To a lot of modern readers of PI fiction, a book like this (from 1961) must seem almost as much of a relic as an Old Sleuth dime novel. THE GOLDEN HOOLIGAN certainly has its faults: the plot is maybe a little too simple, Schofield probably gets hit on the head and knocked out one too many times, and the frequency with which the female characters get naked seems pretty contrived at times. But I don't care. I grew up on this stuff, and I still love it.

Dewey's Mac novels are considerably more serious than the Pete Schofield books, which come across as lightweight but highly enjoyable potboilers. If the guys at HardCase Crime are looking for good books to reprint, they could do a lot worse than some of Dewey's early Mac novels, such as EVERY BET'S A SURE THING.

One last note on Dewey: I've been told that he spent the last years of his life in Mason, Texas, and continued to write books even though the market had changed and he could no longer sell them. Maybe they just weren't any good. But the thought of unpublished Dewey novels that are probably lost forever . . . well, it makes me shake my head in regret, that's for sure. But at least there are several of his published novels that I haven't gotten around to reading yet.

5 comments:

Juri said...

Dewey's THE MEAN STREETS is a very good juvenile delinquent novel, very serious and with a heart.

Anonymous said...

I just happened to stop by a used book store this morning after reading your post and saw severl books by Dewey so I bought two. One is a Schofield book and the other a Mac. Now if I can just find the time to read them.

Danny

Anonymous said...

glad to see that dewey is remembered. a longtime admirer of PI fiction--some of it helped turn me into a writer in the long ago--i liked the early dewey books and just lost track of him. I once interviewed the dean of the genre, robert b. parker, on my radio show and he said he also recalled dewey. Mac and his copy buddy, Lt. Donovan, were well-drawn charcters. thanks for triggering a nice memory.

diane said...

Dewey spent his last years in Tempe AZ and taught at ASU. His wife was born in Mason TX, but he never lived there. He is buried in Brady TX.
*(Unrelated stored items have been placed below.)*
Output of a DFT surrogate for materials that may not exist (not first-principles results):

Compound; Symmetry; System; Method; Remark; Result
ZnGeSiO5; P-1, no. 2; (010) facet, from the bulk band edges; ML-r²SCAN+U; -; IP 8.12 eV
Al2(C2O5)(CO3)2; Pc, no. 7; temperature: 300 K; ML-r2SCAN; -; k_L (no isotope scattering) 4.5 W m-1 K-1
Al2GeO5; C2/c; (31-5) surface; ML-r2SCAN; -; IP 7.46 eV
crystalline Re3Cr on top of HfO2, with 7 O/nm² at the interface; -; -; ML-r2SCAN; a learned potential made the glass; unrelaxed work of adhesion 2.17 J/m²
Ir2Al2Si; R3m, no. 160; -; ML-r2SCAN; -; plasma frequency 5.77 eV
In0.3125Al0.6875N/In0.1875Al0.8125N on AlN(0001); -; -; ML-HSE06 + spin-orbit coupling; this method failed a lab check; valence-band edge of the first layer above that of the second layer 0.31 eV
Ba4SbOTe; Cmcm, no. 63; (Sb_Te + Te_Sb) defect complex, charge: 0; ML-r2SCAN; -; formation energy of a close antisite pair -0.07 eV
MgSe/InAs on InAs(001); -; -; ML-HSE06 + spin-orbit coupling; this method failed a lab check; valence-band edge of the first layer above that of the second layer -1.65 eV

Estimates, from a fitted model

For each compound: ML-estimated Poisson's ratio; ML-estimated shear modulus [GPa]; ML-estimated Debye temperature Θ_D [kelvin]; ML-estimated total thermal conductivity [W/(cm K)]; ML-estimated volume modulus [GPa]
N(CuSe)2: 0.34 18.2 220 0.065 55
Co₀.₁Cu₀.₉: 0.33 52 344 1.18 140
N₃O₂: 0.30 4.77 202 0.0312 8
YMgSi4: 0.24 48.1 459 0.151 79
Sm₂BaGa₂O₇: 0.27 74 451 0.0261 140
OC0.75K2.25N7H2: 0.32 8.4 274 0.0138 19
Cs₂In₂O₅: 0.32 24.1 225 0.0189 59
CrGa₂: 0.27 45.8 330 0.121 90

# Neural-network predictions for possibly hypothetical materials (not first-principles results)

According to ML-r2SCAN, Hf2Si on β-Ga2O3(-201) has an interface energy of -3.46 J/m².

According to ML-r2SCAN, a Zr5Si3/ZnO(0001) Schottky junction has an interface energy of -2.87 J/m².

According to ML-r2SCAN, a FeSn/6H-SiC(0001) Schottky junction has an interface energy of 2.26 J/m².

According to ML-r2SCAN, a VPd3/Si(110) Schottky junction has an interface energy of -0.86 J/m².

According to ML-r2SCAN, a Sc5Si3/H-terminated diamond(111) Schottky junction has an interface energy of 0.53 J/m².

At the ML-r2SCAN level, a Ni3Sb/ZnTe(110) Schottky junction shows an interface energy of 0.84 J/m².

At the ML-r2SCAN level, a TiSi/CdS(000-1) Schottky junction shows an interface energy of -0.10 J/m².

At the ML-r2SCAN level, an α-FeSi2/AlGaSb2(110) Schottky junction shows an interface energy of 1.59 J/m².

According to ML-r2SCAN, a LaZn5/GaAs(110) Schottky junction has an interface energy of 0.22 J/m².

At the ML-r2SCAN level, YPt2 on SiGe(110) shows an interface energy of 0.12 J/m².

At the ML-r2SCAN level, a MnSi/Cd2SeTe(110) Schottky junction shows an interface energy of 2.13 J/m².

At the ML-r2SCAN level, an YGa2/InGaAs2(001) Schottky junction shows an interface energy of 0.07 J/m².

According to ML-r2SCAN, a ScCu/Si(001) Schottky junction has an interface energy of -0.60 J/m².

According to ML-r2SCAN, a CuAl/3C-SiC(110) Schottky junction has an interface energy of 2.34 J/m².

At the ML-r2SCAN level, a LaTe/ZnO(0001) Schottky junction shows an interface energy of -1.80 J/m².

According to ML-r2SCAN, a Zr3In/4H-SiC(0001) Schottky junction has an interface energy of 0.54 J/m².

According to ML-r2SCAN, a ScPt/Ge(111) Schottky junction has an interface energy of 0.35 J/m².

At the ML-r2SCAN level, CoSn2 on GaN(10-10) shows an interface energy of 1.40 J/m².

At the ML-r2SCAN level, a Ni3Sn4/F-terminated diamond(110) Schottky junction shows an interface energy of -3.91 J/m².

According to ML-r2SCAN, a LuSi/Ge(111) Schottky junction has an interface energy of 0.27 J/m².

At the ML-r2SCAN level, a Hf5Ga3/InAs(110) Schottky junction shows an interface energy of -0.07 J/m².

At the ML-r2SCAN level, a Mo3Ga/InP(001) Schottky junction shows an interface energy of 0.84 J/m².

According to ML-r2SCAN, ScCu on BeTe(110) has an interface energy of -0.59 J/m².

According to ML-r2SCAN, a ScAu/6H-SiC(000-1) Schottky junction has an interface energy of 1.49 J/m².

At the ML-r2SCAN level, a NiAs2/ZnS(110) Schottky junction shows an interface energy of 1.22 J/m².

According to ML-r2SCAN, a Ca2In/ZnS(001) Schottky junction has an interface energy of -2.20 J/m².

At the ML-r2SCAN level, Ag3Sn on CdTe(110) shows an interface energy of 0.53 J/m².

At the ML-r2SCAN level, Ni3Si on GaN(0001) shows an interface energy of 1.85 J/m².

According to ML-r2SCAN, a Eu/InGaAs2(001) Schottky junction has an interface energy of -3.55 J/m².

According to ML-r2SCAN, a Ca/β-Ga2O3(100) Schottky junction has an interface energy of -6.12 J/m².

At the ML-r2SCAN level, a V3Si/InP(110) Schottky junction shows an interface energy of 0.57 J/m².

At the ML-r2SCAN level, a VP/InGaP2(001) Schottky junction shows an interface energy of 1.32 J/m².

Learned estimates of DFT results for real and hypothetical materials (not simulated directly):

compound; symmetry; method; phonon-limited resistivity at 300 K [μΩ cm]
Zr3AlC4; No. 221; ML-PBEsol; 21.4
DyCuGa; No. 62; ML-r2SCAN; 41.0
Co6GaGe; No. 225; ML-PBEsol; 22.5
RuPt4; R-3m; ML-r2SCAN; 14.1
MnIr3B8; No. 194; ML-PBEsol; 16.7
BaNi2Fe2N4; No. 2; ML-r2SCAN; 93
Gd4Hf4SiBi2C2; No. 99; ML-r2SCAN; 59
MnFe4Cu9Ni9Mo; P4/mmm; ML-PBEsol; 12.8
Sc3CuO; No. 63; ML-r2SCAN; 106
DyLuRhAu; F-43m; ML-r2SCAN; 13.1
KCr20S32; No. 12; ML-r2SCAN; 232
TaZn2Te2; No. 62; ML-r2SCAN; 69
Ta3Sr4; P63/m; ML-r2SCAN; 96
SrPb; Cmcm; ML-r2SCAN; 52
SnCo4Ag5; No. 19; ML-r2SCAN; 16.0
Ga3PdSn4; P21/m; ML-r2SCAN; 28.4
PdAg2Zn; No. 225; ML-r2SCAN; 3.75
Ti4CrBi2; I4/mcm; ML-r2SCAN; 114
Pa9Cu16Te3; No. 59; ML-r2SCAN; 128
LiSn; No. 10; ML-r2SCAN; 18.0
Ni7GeAsPd7; No. 123; ML-r2SCAN; 16.1
Ba4Al4Pd13Au25; No. 9; ML-PBEsol+SOC; 30.2
Mg7Rh; No. 166; ML-r2SCAN; 10.3
LaRh2; No. 227; ML-PBEsol; 27.6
ML-r2SCAN meta-GGA predicts that triclinic Al2Ag5 [P-1, triclinic] has an estimated band gap of 0.00 eV.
Machine-learning estimates for real and hypothetical materials (not calculations).

When the Nd1 O9 V3 (010) surface (C222_1) (from the bulk band edges) is calculated with ML-DFT-r2SCAN (remark: 4f levels left out), the ionisation energy is 9.31 eV. When the (301) surface of DyCrGeO5 (C2/c) (from the bulk band edges) is calculated with ML-DFT-r2SCAN (remark: 4f levels left out), the ionisation energy is 6.17 eV. We ran ML-r2SCAN+rVV10 on the Pa1 S4 Sb1 (201) surface (C2/m) (from the bulk band edges) and found that its ionisation energy is 5.88 eV. When the O6 Rb1 Ta1 W1 (010) surface (Pnma) (from the bulk band edges) is calculated with ML-DFT-r2SCAN, the ionisation energy is 5.77 eV.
formula & symmetry & case & functional & remark & result \\
\hline
amorphous ZrO$_2$/Al$_2$O$_3$-doped SiO$_2$ (14.1 mol% ZrO$_2$ and 8.1 mol% Al$_2$O$_3$) & - & - & ML-r2SCAN+rVV10 & a learned potential made the glass & per-atom formation energy -3.06 eV atom⁻¹ \\
ScP2 & P6/mmm & (10-11) surface & ML-BEEF-vdW, on RPBE's structures & - & BEEF-vdW oxygen adsorption energy E$_{ads}$ -0.93 eV \\
LaYRu4Si4 & C2/m & (131) surface & ML-DFT-r2SCAN & - & vacuum work function 4.01 eV \\
HfNiSiSn & P4/nmm & (113) surface & ML-DFT-r2SCAN & - & vacuum work function 4.36 eV \\
intermetallic TiPt & Pm$\bar{3}$m & neutral Pt vacancy (V$_{Pt}$), Pt-rich limit & ML-DFT-r2SCAN & - & ΔE$_f$ 1.88 eV \\
tin scandium telluride SnSc$_5$Te$_4$ & P6/mmm & - & ML-r2SCAN+rVV10 & - & bulk elastic modulus 69 GPa \\
amorphous Ga$_{24}$Se$_{76}$ & - & - & ML-r2SCAN+rVV10 & a learned potential made the glass & ρ 4.49 g/cm³ \\
CuPd(110) on ScB2(10−11) (aluminium diboride structure) & - & - & ML-r2SCAN+rVV10 & this method failed a lab check & work of separation 3.53 J m-2 \\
In2BiTe (space group R-3m), (10-17) surface; ML-r2SCAN+rVV10; γ<sub>surf</sub>: 0.50 J/m^2
VCoGa<sub>5</sub> (space group P4/mmm, No. 123), (102) facet; ML-r2SCAN; γ<sub>surf</sub>: 1.20 J/m^2
CaYSi<sub>2</sub> (space group Pmma, No. 51), (101) facet; ML-r2SCAN; γ<sub>surf</sub>: 1.01 J/m^2
Mg<sub>5</sub>Sb<sub>2</sub>Te<sub>2</sub> (space group Cmce, No. 64), (010) facet; ML-r2SCAN+rVV10; γ<sub>surf</sub>: 0.50 J/m^2
Ni2MoO5 (space group Pnma), (210) surface; ML-r2SCAN; γ<sub>surf</sub>: 0.69 J/m^2
Ba<sub>2</sub>ScO<sub>4</sub> (space group I4/mmm, No. 139), (001) facet; ML-r2SCAN; γ<sub>surf</sub>: 0.50 J/m^2
CsBS<sub>2</sub> (space group R-3c, No. 167), (11-23) facet; ML-r2SCAN+rVV10; γ<sub>surf</sub>: 0.23 J/m^2
KMg<sub>7</sub>Al<sub>2</sub>Ag<sub>10</sub> (space group Ibam, No. 72), (011) facet; ML-r2SCAN; γ<sub>surf</sub>: 0.75 J/m^2
Mg<sub>2</sub>Zn<sub>2</sub>Te<sub>3</sub>Se (space group Cm, No. 8), (010) facet; ML-r2SCAN+rVV10; γ<sub>surf</sub>: 0.47 J/m^2
NbNi2Pd15In2 (space group Pm), (100) surface; ML-r2SCAN; γ<sub>surf</sub>: 1.62 J/m^2
ScGaSi (space group Cmcm, No. 63), (112) facet; ML-r2SCAN; γ<sub>surf</sub>: 1.05 J/m^2
Cs<sub>2</sub>RbBiTe<sub>3</sub> (space group Pnma, No. 62), (011) facet; ML-r2SCAN+rVV10; γ<sub>surf</sub>: 0.23 J/m^2
Au<sub>5</sub>Al<sub>6</sub> (space group P-3m1, No. 164), (0001) facet; ML-r2SCAN; γ<sub>surf</sub>: 0.87 J/m^2
RuTa<sub>3</sub>S<sub>8</sub> (space group Imm2, No. 44), (010) facet; ML-r2SCAN+rVV10; γ<sub>surf</sub>: 0.22 J/m^2
Ba<sub>2</sub>Ru<sub>2</sub>Cu (space group Immm, No. 71), (011) facet; ML-r2SCAN; γ<sub>surf</sub>: 0.54 J/m^2
Sc<sub>6</sub>Se<sub>5</sub> (space group R3m, No. 160), (11-20) facet; ML-r2SCAN+rVV10; γ<sub>surf</sub>: 1.03 J/m^2
Mg<sub>3</sub>Cu<sub>2</sub>Sc<sub>7</sub> (space group R-3m, No. 166), (10-11) facet; ML-r2SCAN; γ<sub>surf</sub>: 1.20 J/m^2
Cu2HgSiTe2Se2 (space group Fmm2), (113) surface; ML-r2SCAN; γ<sub>surf</sub>: 0.34 J/m^2
Li<sub>2</sub>ZrSeS<sub>2</sub> (space group Cmc2<sub>1</sub>, No. 36), (010) facet; ML-r2SCAN+rVV10; γ<sub>surf</sub>: 0.44 J/m^2
Ge3Zn12VSe16 (space group R3m), (10-11) surface; ML-r2SCAN; γ<sub>surf</sub>: 0.41 J/m^2
Ti<sub>8</sub>C (space group P4<sub>2</sub>/mnm, No. 136), (103) facet; ML-r2SCAN; γ<sub>surf</sub>: 2.20 J/m^2
C<sub>18</sub>H<sub>22</sub>NiO<sub>14</sub> (space group P-1, No. 2), (101) facet; ML-r2SCAN; γ<sub>surf</sub>: 0.18 J/m^2
CaRhGe (space group P4/nmm, No. 129), (111) facet; ML-r2SCAN; γ<sub>surf</sub>: 1.04 J/m^2
lead hafnium oxide (PbHfO<sub>3</sub>) (space group I4/m, No. 87), (001) facet; ML-r2SCAN; γ<sub>surf</sub>: 0.51 J/m^2
Pr<sub>2</sub>ZnTe (space group R-3m, No. 166), (10-11) facet; ML-r2SCAN+rVV10; γ<sub>surf</sub>: 0.96 J/m^2
KBa<sub>3</sub>P<sub>2</sub>N<sub>3</sub> (space group P222, No. 16), (311) facet; ML-r2SCAN; γ<sub>surf</sub>: 0.47 J/m^2
Pd2CuAgAu4 (space group P4/mmm), (113) surface; ML-r2SCAN; γ<sub>surf</sub>: 1.20 J/m^2
Lu<sub>3</sub>AlS<sub>6</sub> (space group Ia-3, No. 206), (111) facet; ML-r2SCAN; γ<sub>surf</sub>: 0.51 J/m^2
ScSi<sub>15</sub>C<sub>16</sub> (space group Cm, No. 8), (121) facet; ML-r2SCAN; γ<sub>surf</sub>: 2.52 J/m^2
CrNb<sub>8</sub>Mo<sub>3</sub>O<sub>32</sub> (space group P1, No. 1), (10-2) facet; ML-r2SCAN; γ<sub>surf</sub>: 0.71 J/m^2
NaTiOF<sub>3</sub> (space group Cmc2<sub>1</sub>, No. 36), (100) facet; ML-r2SCAN; γ<sub>surf</sub>: 0.32 J/m^2
NdW6Te8 (space group R-3), (10-11) surface; ML-r2SCAN; γ<sub>surf</sub>: 0.41 J/m^2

To the best of my knowledge there are no unpublished books of his. There are few partial books, he started, but nothing complete.

Anonymous said...

I have been looking for people who knew Tom, and what the last years of his life were like.
My mother and he dated for quite a few years-then went their own way-I'm still trying to figure out why they split up in 1969. I'd really like to talk to his kids from his first marriage. They would be about my age or a little older. If you are reading this, I have wonderful memories of your father. I was only a kid then, and didn't appreciate the fact that he was an accomplished writer. Wow,I wish I could talk to him now about his writing!He and my Mom pursued their English lit Masters degrees together at UCLA. And they drank a lot of martinis together, especially at their favorite Italian restaurant in Westwood Village.